How to determine the relationship between two variables from a plotted graph
16 views (last 30 days)
If I have two variables, let's say M and N, and I plotted a graph based on the values (M represents the x-axis and N represents the y-axis). From that graph, how do I obtain an equation that represents that graph and shows the relationship between those two variables?
If the relationship between the M and N variables are linear, then the equation that represents the relationship between those 2 variables can be determined based on straight line equation, y=mx + c. But for this case the relationship between those two variables aren't linear.
For non-linear cases, how do we obtain an equation that represents the relationship between those 2 variables?
Walter Roberson on 20 Nov 2022
You cannot reliably determine the relationship between the variables from a graph.
Suppose you had a trial function N = f(M) . Now consider N1 = f(M) * (1+1e-10) and N2 = f(M) + sin(2*pi*M*1e10)/1e10 . Would you be able to tell the plots of N1 or N2 apart from the plot for N ?
If the true relationship between the two involved a piecewise expression that only happened to involve a single branch in the part of the graph you see, would you be able to determine the true relationship?
If the true relationship involves an infinitely thin discontinuity, would you be able to determine the correct relationship? Suppose for example that N = M^2 except that N(pi) is defined to not exist -- would you be able to tell from the plot, even if you were able to zoom the plot arbitrarily far ?
The situation is a bit different from the case where you are given a finite list of values of M and of corresponding N: that is a situation in which you can prove that there are an infinite number of different plots that fit the data, even if you are given a large list of points. When you are given a graph, then there is a sense in which you are being given an infinite number of points instead of a finite list... but instead you run into practical problems about not really being able to examine the information infinitely precisely.
John D'Errico on 20 Nov 2022
Walter is correct in everything said. My answer here is just to expand.

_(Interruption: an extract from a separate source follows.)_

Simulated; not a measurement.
{"material": "NbGa₃ on β-Ga₂O₃(001)", "family": "contacts to zinc oxide and gallium oxide", "design": {"semiconductor": "beta-Ga2O3", "face": "(001)", "contact": "NbGa3"}, "name": "NbGa₃ on β-Ga₂O₃(001)", "semiconductor": "beta-Ga2O3", "semiconductor_face": "(001)", "contact": "NbGa3", "contact_structure": "relaxed from COD 8107412", "contact_space_group": "I4/mmm", "spin": "none, so any magnetic order is left out", "terminating_element": null, "segregated_element": null, "method": "Periodic cells of alternating semiconductor and contact, each with two interfaces and its own orientation of the contact, which takes the strain. The learned potential PET-MAD chose each cell's endings and arrangement. The DFT code then relaxed all but the semiconductor's middle in r²SCAN (PAW, 480 eV). A barrier joins r²SCAN's Fermi level to the bulk's HSE06 band edges through the electrostatic potential in that middle. It and the interface energy are means of the cell's two interfaces. The interface energy is against the bulk semiconductor and the strained contact, whose strain energy is the learned potential's, at the chemical potentials given, and against the pure element for any added atoms. A relaxation has settled once its forces are under 0.12 eV/Å and the next step promises under 0.03 eV, or once they are under 0.35 eV/Å and two steps have gained under 0.03 eV.", "check_against_measurements": {"summary": "This method failed its comparison with measurements on such contacts. Against published electron barriers of 28 contacts on ZnO and β-Ga₂O₃, it was 0.57 eV off (root mean square), and 0.28 eV too low on average. The difference between two contacts was 0.75 eV off, which is worse than the 0.25 eV of predicting none, as it makes barriers vary with the metal far more than measured ones do. Compounds and interface energies are unchecked. That comparison came before the search was made to favour stoichiometric faces, and a rerun of most of its cases was still worse than predicting none. The calculated gaps of ZnO and β-Ga₂O₃ are only 2.50 and 4.19 eV, against a measured 3.35 (as quoted in Allen's thesis, University of Canterbury, 2008) and 4.88 (as quoted by Mock et al., Physical Review B 96, 245205, 2017), so hole barriers are probably too low. So these values are this method's, and aren't known to be a real contact's.", "properties": {}}, "notes": ["every interface is clean and at 0 K; the search lets the outer 3 to 4 Å of each crystal mix, which for a reactive metal can take up most or all of the contact, as that may be only 11 Å thick", "the search is short and can miss the lowest arrangement, and the barriers have no image lowering or band bending", "the k-mesh is shifted to leave out the zone's centre, so states at a band's very edge aren't sampled; a negative barrier means that the Fermi level lies in the band, and its size is rough"], "caution": "Some of these results are doubtful; see the notes after them.", "electron_barrier_eV": 0.68, "hole_barrier_eV": 3.51, "hse06_band_gap_eV": 4.19, "interface_energy_J_per_m2": 1.5, "values_are": "means over the cells", "cells_without_a_result": 0, "barrier_standard_error_eV": 0.15, "barrier_standard_error_is": "from these cells' scatter", "chemical_potentials_against_the_elements_eV": {"Ga": -0.23, "O": -3.32, "Nb": -0.69}, "cells": [{"contact_face": "(103)", "contact_strains_percent": [3.5, -0.7], "area_angstrom2": 55.9, "formula": "Ga78Nb12O72", "electron_barrier_eV": 0.82, "hole_barrier_eV": 3.37, "interface_energy_J_per_m2": 1.47, "k_mesh": [4, 4, 1], "largest_force_eV_per_angstrom": 0.083, "relaxation_settled": true, "thickest_mixed_layer_angstrom": 0.0, "contact_atoms": 42, "contact_atoms_over_3.6_angstrom_from_the_semiconductors": 28, "structure_from_the_learned_potential": {"lattice_angstrom": [[4.557, 6.128, 0.0], [-4.557, 6.128, 0.0], [2.618, 0.392, 35.584]], "species": ["Ga", "Ga", "Nb", "Nb", "Ga", "Ga", "Ga", "Ga", "Ga", "Ga", "Nb", "Nb", "O", "O", "O", "Ga", "Ga", "Ga", "O", "O", "O", "Ga", "Ga", "Ga", "O", "O", "O", "O", "O", "O", "Ga", "Ga", "Ga", "O", "O", "O", "Ga", "Ga", "Ga", "O", "O", "O", "O", "O", "O", "Ga", "Ga", "Ga", "O", "O", "O", "Ga", "Ga", "Ga", "O", "O", "O", "O", "O", "O", "Ga", "Ga", "Ga", "O", "O", "O", "Ga", "Ga", "Ga", "O", "O", "O", "O", "O", "O", "Ga", "Ga", "Ga", "O", "O", "O", "Ga", "Ga", "Ga", "O", "O", "O", "O", "O", "O", "Ga", "Ga", "Ga", "O", "O", "O", "Ga", "Ga", "Ga", "O", "O", "O", "O", "O", "O", "Ga", "Ga", "Ga", "O", "O", "O", "Ga", "Ga", "Ga", "O", "O", "O", "O", "O", "O", "Ga", "Ga", "Ga", "O", "O", "O", "Ga", "Ga", "Ga", "O", "O", "O", "Nb", "Nb", "Ga", "Ga", "Ga", "Ga", "Ga", "Ga", "Nb", "Nb", "Ga", "Ga", "Ga", "Ga", "Ga", "Ga", "Nb", "Nb", "Ga", "Ga", "Ga", "Ga", "Ga", "Ga", "Nb", "Nb", "Ga", "Ga", "Ga", "Ga"], "cartesian_positions_angstrom": [[-2.713, 4.615, -14.97], [-0.377, 1.555, -14.905], [-0.344, 8.927, -14.38], [1.924, 5.879, -14.354], [-2.516, 7.142, -13.826], [-0.508, 4.09, -13.671], [1.911, 8.321, -12.972], [1.749, 3.394, -12.735], [-0.186, 6.468, -12.604], [3.591, 4.917, -12.337], [-2.919, 4.949, -12.221], [-0.116, 1.304, -12.111], [-3.168, 6.384, -10.761], [-0.048, 6.241, -10.728], [3.173, 6.32, -10.702], [-1.657, 3.507, -10.314], [0.053, 9.557, -10.265], [1.564, 3.387, -10.249], [-0.074, 2.39, -10.127], [-1.471, 8.507, -9.879], [1.503, 8.44, -9.829], [1.519, 6.572, -9.573], [-1.485, 6.636, -9.477], [-0.03, 0.437, -9.312], [1.529, 4.698, -8.914], [-1.542, 4.728, -8.825], [0.012, 10.802, -8.781], [-3.039, 6.792, -8.134], [0.006, 6.733, -8.118], [3.026, 6.736, -8.084], [-0.015, 4.85, -7.443], [-3.032, 4.821, -7.41], [3.045, 4.822, -7.404], [-0.007, 2.922, -7.218], [-1.513, 9.054, -7.117], [1.518, 9.059, -7.091], [0.005, 8.063, -6.801], [3.035, 8.089, -6.788], [-3.043, 8.106, -6.784], [-1.52, 5.208, -6.269], [0.008, 11.353, -6.263], [1.51, 5.166, -6.29], [3.043, 7.607, -5.034], [-0.0, 7.597, -5.035], [-3.044, 7.615, -5.036], [-1.519, 4.751, -4.484], [0.0, 10.878, -4.484], [1.519, 4.751, -4.484], [-1.519, 9.885, -4.196], [0.0, 3.757, -4.196], [1.519, 9.885, -4.196], [-1.519, 7.976, -3.866], [0.0, 1.848, -3.866], [1.519, 7.976, -3.866], [-1.519, 6.085, -3.178], [0.0, 12.213, -3.178], [1.519, 6.085, -3.178], [3.038, 8.141, -2.462], [0.0, 8.141, -2.462], [-3.038, 8.141, -2.462], [3.038, 6.251, -1.775], [0.0, 6.251, -1.775], [-3.038, 6.251, -1.775], [3.038, 4.341, -1.445], [0.0, 4.341, -1.445], [-3.038, 4.341, -1.445], [-1.519, 3.348,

Once something becomes no longer linear, what is it? For example, suppose I were to tell you that my car is NOT red. Do you know what color it is? A flower in my garden is not yellow. What color is it?

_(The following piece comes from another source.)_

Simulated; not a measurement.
{"formula": "BaZn3Sn4O12", "space_group": "Im-3", "property": "point defect", "of": {"defect": "Al on Sn's site"}, "method": {"name": "HSE06 supercell at one k-point, with the atoms held where r²SCAN left them after a search in PBEsol, and corrected for its size", "program": "VASP 6.6.1, with our DFT code for the band gap and the permittivities, and pydefect 0.10.1 for the correction"}, "notes": ["VASP then ran HSE06 on six of the defect's structures and on the perfect cell, with the atoms held. Those are the states that were stable in r²SCAN or might become so, and the hybrid hasn't tested any other charge. The valence-band top is the perfect cell's highest level, moved by r²SCAN's step from its k-point to the true top, and the gap of 3.0 eV is HSE06's by our DFT code. These values leave out spin–orbit coupling, which hardly changes the ground state's gap.", "This Al has no valence electron left to give once the defect's charge is −1, so at +1 the further holes are on the host's atoms. Only the nearest neighbours are listed, so longer bonds may be left out.", "The remaining notes are on the crystal's structure and ground state.", "The gap of an oxide of Zn, Cd, In or tetravalent Sn in r²SCAN is often half the real one."], "caution": "Some of these results are doubtful; see the notes after them.", "values": {"host_band_gap_eV": 2.95, "stable_charges": null, "transition_levels": [{"charges": "+2/+1", "above_valence_band_eV": null, "below_conduction_band_eV": null}, {"charges": "+1/-1", "above_valence_band_eV": null, "below_conduction_band_eV": null}]}, "structure": {"cell": {"a": 7.794}, "sites": [["Ba", "2a", 0, 0, 0], ["Zn", "6b", 0, 0.5, 0.5], ["Sn", "8c", 0.25, 0.25, 0.25], ["O", "24g", 0, 0.1814, 0.3104]], "relaxed_in": "r²SCAN", "starting_structure": "a calculated one from the Alexandria database"}, "ground_state": {"method": "r²SCAN", "program": "our DFT code", "energy_above_hull_meV_per_atom": 79, "magnetic_order": "none"}, "notes_on_the_results": {"notes": ["Charges from +3 to −1 were calculated, in a supercell of 80 atoms whose images lie 11.0 Å apart. There, at one mean-value k-point, away from Γ, VASP relaxed 16 defect structures with PBEsol, and then, with r²SCAN, the best at each charge that the defect held. A relaxation stops, often at its first step in the second functional, once it is predicted to gain under 4 meV more in the first or 8 meV in the second, and that gain is counted. One that runs out of steps may have up to 50 meV left. The size correction (after Kumagai and Oba) uses a static permittivity of 22.", "The study in r²SCAN has these doubts. The closed shell at a charge of +1 came out unstable beside a stable open one, from whose structure it wasn't started. So a lower form or spin of it may have been missed, and its energy and levels aren't settled. The hybrid ran only on its structures, so a level beside a charge of +1 isn't settled here either.", "As the Fermi level rises through the gap, the defect's charge seems to go from +2 to +1, then −1. (+2/+1) isn't settled, and came out 0.55 eV above the valence-band top and 2.41 eV below the conduction-band bottom. (+1/−1) isn't settled, and came out 0.94 eV above the valence-band top and 2.01 eV below the conduction-band bottom. It takes more than one electron at once (negative U), and there the charge 0 lies 0.46 eV higher.", "Counting from the valence-band top, the study from r²SCAN's energies, in the same gap, has (+3/+2) at 0.56 eV; (+2/0) at 0.83 eV; (0/−1) at 1.03 eV. Not all of that study's levels are settled.", "At a charge of −1, it has 6 O at 1.97 Å, where Sn had 6 O at 2.07 Å. At a charge of +1, it has 6 O at 1.80 to 2.17 Å, where Sn had 6 O at 2.07 Å, and lies 0.4 Å off the site, and one O atom has moved 1.2 Å off its site, and two O have formed a bond of 1.52 Å. At a charge of +2, with one unpaired electron and 64% of the atoms' spin on two O, it has 5 O at 1.77 to 2.01 Å, where Sn had 6 O at 2.07 Å (of which 1 O is now 2.38 Å away), and lies 0.5 Å off the site, and one O atom has moved 1.4 Å off its site, and two O have formed a bond of 1.45 Å.", "At a charge of +3, HSE06 leaves a force of 1.8 eV/Å, net of any in the perfect cell, on an atom of a localised state that misses being stable by 0.30 eV, so that state might gain up to some tenths of an eV by relaxing.", "HSE06 often makes so wide a gap too narrow, by a few tenths of an eV or, in the widest, by over 2 eV, so levels may lie further from one edge or both than is given, and one just inside the true gap may be missed."], "on_the_method": {"known_error": "Only two deep acceptors' levels were checked, which were 0.06 and 0.13 eV deeper than measured."}}, "run_times": {"this_property": ["Our DFT code, r²SCAN single point (20 atoms, 32 k-points): 7 s on 4 vCPUs (Intel Xeon).", "Our DFT code, HSE06 single point with band energies (20 atoms, 32 k-points, bands at 1 k-point): 53 s on 16 vCPUs (Intel Xeon).", "Our DFT code, r²SCAN single point with band energies (20 atoms, 5×5×5 k-mesh, bands at 4 k-points): 11 s on 4 vCPUs (Intel Xeon).", "Our DFT code, r²SCAN DFPT Γ-point phonons, permittivity and Born charges with their ground state (20 atoms, 4×4×4 k-mesh, further k-points of its own for the field's response): 71 s on 16 vCPUs (Intel Xeon).", "Our DFT code, r²SCAN DFPT Γ-point phonons with their ground state (20 atoms, 256 k-points): 1.7 min on 16 vCPUs (Intel Xeon).", "pydefect, finite-size charge corrections, 25 runs: 1 to 3 s each on 4 vCPUs, summing to 51 s.", "Its runs, timed or not, include those on the perfect crystal, and the semilocal search for the defect's structures."]}}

But your problem is harder yet. You might at least guess what color that flower in my garden happens to be. (Right now, at this time of year, all flowers in my garden would be brown.) But in terms of a function that represents some arbitrary set of numbers, this is impossible to know, since there are infinitely many possible functions that would do so.
For example, what function represents this set of points:
x = [1 2 3 4];
y = [2 3 5 7];
P3 = dot(polyfit(x,y,3),X.^[3 2 1 0])
So is the function the cubic polynomial I show there, or were the elements of Y just chosen as the set of primes? In the latter case, there is no known function that can reliably return the set of primes as a function of N. Worse, there are infinitely many polynomials that can interpolate any list of points.
The point is, you cannot know just from looking at some set of numbers, what the nonlinear function is. Nor can any mathematical operation tell you what that function should be, given only a list of values. At best, you can pose some form as a family of functions, that you hope will represent the relatibonship in question, and then try to find which member of that family best approximates the data at hand. But in order to do this, you need in advance, to specify what family of functions to consider.
And of course, in all of this, it is far too easy for someone to decide to overfit the data, since you can always find a high order polynomial that will approximate literally any set of data. Unfortunately, the result will pretty much always be complete garbage.
So in order for you to find "the" function that best represents your data, you need to do some thinking about what family of functions would best represent it. You need to learn about modeling techniques to fit that function. That may take no more than learning how to use tools like the curve fitting toolbox, or the stats or optimization toolbox, or perhaps even how to use tools like neural nets, for truly complicated problems.